Hyperliquid's USDC deal could supercharge HYPE, pressure Circle, Coinbase margins, analysts say
The revenue share deal could shift an estimated $160 million in revenue from Coinbase and Circle into Hyperliquid's ecosystem, Compass Point analysts said.
Hyperliquid's new USDC arrangement with Coinbase and Circle lets the protocol capture most reserve income generated by stablecoin deposits on the platform.
Analysts say the deal could create significant long-term buying pressure for HYPE as revenue shifts from trading activity toward stablecoin balances.
Compass Point estimates the agreement could cut up to $80 million from Circle and Coinbase annual EBITDA and warns other DeFi protocols may demand similar terms.
Hyperliquid's new deal with Coinbase (COIN) and Circle (CRCL) is shifting stablecoin profits away from issuers and toward crypto trading platforms, a move analysts said could create sustained buying pressure for the HYPE token while squeezing margins at Circle.

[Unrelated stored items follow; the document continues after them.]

DFT results

Formula	System	Theory	Result
an isolated pair of neutral Co and Te atoms	lowest electronic state found	scalar-relativistic r2SCAN	highest occupied molecular orbital energy at a separation of 0.3 Å -2.76 eV; highest occupied molecular orbital energy at a separation of 0.35 Å -3.15 eV; highest occupied molecular orbital energy at a separation of 0.4 Å -5.26 eV; highest occupied molecular orbital energy at a separation of 0.45 Å -7.16 eV; highest occupied molecular orbital energy at a separation of 0.5 Å -6.01 eV; highest occupied molecular orbital energy at a separation of 0.6 Å -5.58 eV
free pair of neutral calcium and tellurium atoms	minimum-energy electronic state among those found	scalar-relativistic r2SCAN	highest occupied molecular orbital energy at a separation of 2 Å -4.09 eV; highest occupied molecular orbital energy at a separation of 2.2 Å -4.41 eV; highest occupied molecular orbital energy at a separation of 2.4 Å -4.42 eV
an isolated pair of neutral C and Co atoms	lowest electronic state found	scalar-relativistic r2SCAN	highest occupied molecular orbital energy at a separation of 0.1 Å -5.54 eV; highest occupied molecular orbital energy at a separation of 0.125 Å -5.46 eV; highest occupied molecular orbital energy at a separation of 0.15 Å -5.35 eV; highest occupied molecular orbital energy at a separation of 0.2 Å -5.00 eV; highest occupied molecular orbital energy at a separation of 0.25 Å -4.55 eV; highest occupied molecular orbital energy at a separation of 0.3 Å -4.60 eV
an isolated pair of neutral Li and Sc atoms	lowest electronic state found	scalar-relativistic r2SCAN	highest occupied molecular orbital energy at a separation of 1.3 Å -3.80 eV; highest occupied molecular orbital energy at a separation of 1.4 Å -3.79 eV; highest occupied molecular orbital energy at a separation of 1.5 Å -3.78 eV; highest occupied molecular orbital energy at a separation of 1.6 Å -3.75 eV; highest occupied molecular orbital energy at a separation of 1.8 Å -3.70 eV; highest occupied molecular orbital energy at a separation of 2 Å -3.66 eV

The agreement, announced last Thursday, makes Circle's USDC stablecoin the official "Aligned Quote Asset" (AQA) on Hyperliquid, the fast-growing perpetual futures exchange. Coinbase will become the treasury deployer for most USDC on the network, while Circle handles minting, redemptions and cross-chain infrastructure.
While the exact details of the revenue share were not revealed, the AQA frame means that Hyperliquid will receive most — as much as 90% — of the reserve income generated by USDC deposits on the platform — revenue that historically flowed mainly to stablecoin Circle and Coinbase.
"The more I think about this Coinbase partnership, the more I believe it is Hyperliquid’s biggest announcement all year," Syncracy Capital co-founder Ryan Watkins wrote on X.
Watkins argued the deal fundamentally changes Hyperliquid’s business model because the protocol now captures both trading fees and stablecoin yield.